Paper Number
SG2
Session
Self-assembled Systems, Gels and Liquid Crystals
Title
Processing-dependent gelation of aqueous methylcellulose
Presentation Date and Time
February 13, 2017 (Monday) 10:25
Track / Room
Track 3 / White Ibis
Authors
- Nelson, Arif Z. (University of Illinois at Urbana-Champaign, Mechanical Science and Engineering)
- Wang, Yushi (University of Illinois at Urbana-Champaign, Mechanical Science and Engineering)
- Margotta, Anthony S. (University of Illinois at Urbana-Champaign, Mechanical Science and Engineering)
- Ewoldt, Randy H. (University of Illinois at Urbana-Champaign, Mechanical Science and Engineering)

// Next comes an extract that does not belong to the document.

melt-quenched amorphous boron potassium silicon aluminum oxide (B0.5K0.27Si0.14Al0.09O1.3) / ML-r2SCAN with HSE06's shift (remark: a learned potential made the glass; this method failed a lab check) / predicted Tauc gap 6.73 eV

Author and Affiliation Lines
Arif Z. Nelson, Yushi Wang, Anthony S. Margotta, and Randy H. Ewoldt
Mechanical Science and Engineering, University of Illinois at Urbana-Champaign, Urbana, IL 61801
Speaker / Presenter
Nelson, Arif Z.
Text of Abstract
We report experimental measurements of the effect of dynamic flow conditions on aqueous methylcellulose, a material that forms a brittle gel at elevated temperatures. We choose to control the applied stress—rather than the applied deformation—during gelation to systematically explore processing-to-structure-to-property relations. Flow makes gelation more difficult, i.e. increases the apparent gelation temperature, and makes the final gel weaker, i.e. decreases both the hot gel elastic modulus and apparent failure stress. In extreme cases, formation of a fully percolated network is inhibited and a soft granular yield-stress fluid is formed. A design space of material properties is generated as a function of concentration and applied stress during gelation. This reveals the possibility of catastrophic inaccuracy when not designing with processing/application conditions in mind. Additionally, our findings of a stress-dependent gel temperature raise questions for other rheological tests that measure gel temperature at finite stress, such as SAOS. Our systematic approach here should serve as a method for verifying any SAOS gelation measurements, namely, to measure gelation as a function of applied stress, and report the limit that stress goes to zero.